Fundamental to Cox's assessment of future trajectories of religion is:
  • the movement from an age of belief to an age of faith
  • the gradual dying of fundamentalism
  • the changing form of religion to the rediscovery of the sacred within the secular.

Monday, 15 February 2010

On science, religion and atheism

Are Science and Atheism incompatible? Interesting comment by Andrew Brown in the Guardian "Comment is Free'. He notes that the human sciences challenge a lot of beliefs held by atheists and his quick survey on the sociology and psychology of religion is an interesting though contestable take on the factors bearing on the survival of religion.

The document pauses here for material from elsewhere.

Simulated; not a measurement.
{"formula": "Cr2WF8", "space_group": "P-1", "property": "orbital make-up of the electronic states", "method": {"name": "r²SCAN+U (U = 1 eV on Cr and 3 eV on W), with Löwdin's projections of the states", "program": "our DFT code", "known_error": "In our tests on eleven compounds of Cr to Ni, VASP's U, which acts on other orbitals than our DFT code's, gave the d states 1 to 9 points more of the valence edge, in one made the lowest empty state another band's, and moved the d states' centre up by up to 0.4 eV and the anion's p down by up to 0.6 in the five where those were compared, while another choice of orbitals often changes a share by 10 to 60% of itself."}, "notes": ["Our DFT code projects the states on free atoms' orbitals, made orthogonal by Löwdin's method, and our own script averages over energy, so counts and shares are approximate.", "A shell's centre is the mean energy of the middle 80% of its filled states, over all its element's atoms, and its marks are the means around their 10% and 90% points. Its count includes its share of the bonds, so a formally empty shell has one too.", "What a shell has below the lowest energy that is counted, as in the 2s bands of N, O and F, is left out, so its count can be short.", "Energies are from the valence-band top, and states are counted down to −12 eV. A shell may have gaps between its marks, so its centre is a mean and needn't be a level. Weight in a distant band can pull a mark far out, and the centre too.", "The U lowers the filled states of the shell that it acts on and raises the empty ones, so these figures depend on its size.", "The shares of the highest filled and the lowest empty state are means over any states that are degenerate with them. Those within 0.3 eV can differ, since a flatter band nearby can outweigh that state.", "The rest of the states lies in shells that aren't named, such as most elements' outer s, or in no orbital, as between the atoms. Most metals' empty p shells aren't projected on, so their neighbours' counts and shares take in part of that weight.", "These states are calculated without spin–orbit coupling, which would split W 5d.", "The remaining notes are on the crystal's structure and ground state.", "The gap in r²SCAN+U may be too narrow, but a U on Mo or W can also open a gap in a crystal that is really a metal.", "The magnetic orders were compared without spin–orbit coupling, which is strong on W, and can change which is lowest.", "r²SCAN+U can choose the wrong magnetic order, or give one to a crystal that really has none."], "caution": "The crystal's structure or ground state is in some doubt; see the notes after the results.", "values": {"filled_shells": {"Cr 3d": {"electrons_per_atom": 4.3, "centre_eV": -1.53, "lower_mark_eV": -6.3, "upper_mark_eV": -0.1}, "W 5d": {"electrons_per_atom": 3.3, "centre_eV": -5.03, "lower_mark_eV": -8.2, "upper_mark_eV": -1.2}, "F 2p": {"electrons_per_atom": 5.6, "centre_eV": -6.07, "lower_mark_eV": -7.9, "upper_mark_eV": -4.6}}, "shares_within_0.3_eV_of_the_valence_band_top_percent": {"Cr 3d": 83, "F 2p": 10, "W 5d": 1, "the rest": 6}, "shares_within_0.3_eV_of_the_conduction_band_bottom_percent": {"W 5d": 75, "F 2p": 19, "Cr 3d": 2, "the rest": 4}, "shares_of_the_highest_filled_state_percent": {"Cr 3d": 83, "F 2p": 12, "the rest": 6}, "shares_of_the_lowest_empty_state_percent": {"W 5d": 74, "F 2p": 18, "Cr 3d": 4, "the rest": 4}}, "structure": {"cell": {"a": 4.01, "b": 5.866, "c": 6.536, "alpha": 68.66, "beta": 87.91, "gamma": 88.51}, "sites": [["Cr", "2i", 0.2386, 0.3516, 0.3919], ["W", "1a", 0, 0, 0], ["F", "2i", 0.2319, 0.1049, 0.6984], ["F", "2i", 0.2438, 0.6898, 0.1423], ["F", "2i", 0.2618, 0.6368, 0.6028], ["F", "2i", 0.2535, 0.1806, 0.1366]], "relaxed_in": "r²SCAN+U (U = 1 eV on Cr and 3 eV on W)", "starting_structure": "a calculated one from the Alexandria database"}, "ground_state": {"method": "r²SCAN+U", "program": "our DFT code", "energy_above_hull_meV_per_atom": 191, "magnetic_order": "antiferromagnetic"}, "notes_on_the_results": {"notes": ["The remaining notes are on the crystal's structure and ground state.", "The lowest calculated mixture of competing phases rests on the fitted energy of W, with which that metal's compounds are usually off by 0.1 eV for each of its atoms, and seldom by over 0.3. Alloys and other metal-rich compounds of W are left out in r²SCAN+U, and one of them might lower the mixture.", "The electrons with a U may settle in several states, and this is the lowest that a search found in this cell."]}, "run_times": {"this_property": ["Our DFT code, r²SCAN+U single point with density of states (22 atoms, 4×4×4 k-mesh, 9×9×9 k-mesh for the density of states, spin-polarised): 1.9 min on 16 vCPUs (AMD EPYC)."]}}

His closing paragraphs throw an interesting light on the current problems faced by scientists in communicating an account of their conclusions and reasoning in the face of populist dismissal on the issues surrounding climate change a n issue that they share with religion - the problem of demonstrating a trustworthy authority.

Nor has the decline of religious belief, in those countries where it has declined, resulted in a growth of scientific knowledge. If anything, the two have declined together. This is distressing for the atheists who believe that science and religion are natural enemies, contending for our hearts and understandings, but it makes perfect sense. Some religious doctrines are untrue, but when you abolish them, you need not thereby add to the world's stock of truth. You could just add to the variety of its lies. 

Science and organised traditional religion have to some extent the same enemies. Both rely for their influence on society on trust in authority and that is rapidly eroding. This is obvious in the case of religion, but we can see from the progress of climate change denialism how helpless scientists are against the same kind of jeering and suspicious anti-intellectualism that some of them direct at religion.

Thursday, 4 February 2010

Looking at Presidential elections

 

I recently  read Race of  Lifetime: How Obama Won the White House by Heilemann & Halperin)and got curious about it stacked up against what I regard as one of the finest accounts of a presidential campaign - An American Melodrama: The Presidential Campaign of 1968 by Chester, Hodgson & Page.

I have to report that the 1968 account stands up very well on a number of fronts and highlights the limits of the reporting of the 2008 campaign. Race of a Lifetime read on its own terms reads like now. It is focussed on the personalities and the inside gossip about who said what to whom. An American Melodrama has that but has a lot more to offer. It gives background on the issues and the working of the American political process and issues in society that were underpinning the dynamics of the campaign. All this is written fluently and yet with a light touch and a wry sense of humour.

The Race of  Lifetime tells us little of any of these things - it is personality centred and deals little with the wider processes and hopes and fear in American society. Politically and socially something significant was at work in the 2008 campaign but we are given few clues and little analysis to help us understand.

There are moments of observation and reflection in An American Melodrama in which some of the characteristics of presidential campaigning that are unreflectively on display in the report of the 2008 campaign are tellingly anticipated. The limitations and narrowness of the way the story of the 2008 campaign is told is reflective of the narrowness and lack of depth in the media coverage of the campaign.

The comparison of the reporting between 1968 and 2008 is revealing and disturbing. I doubt that I will ever go back and read Race of a Lifetime. Going back to reread An American Melodrama this past week was intellectually rewarding and engaging in its narrative drive and literary style.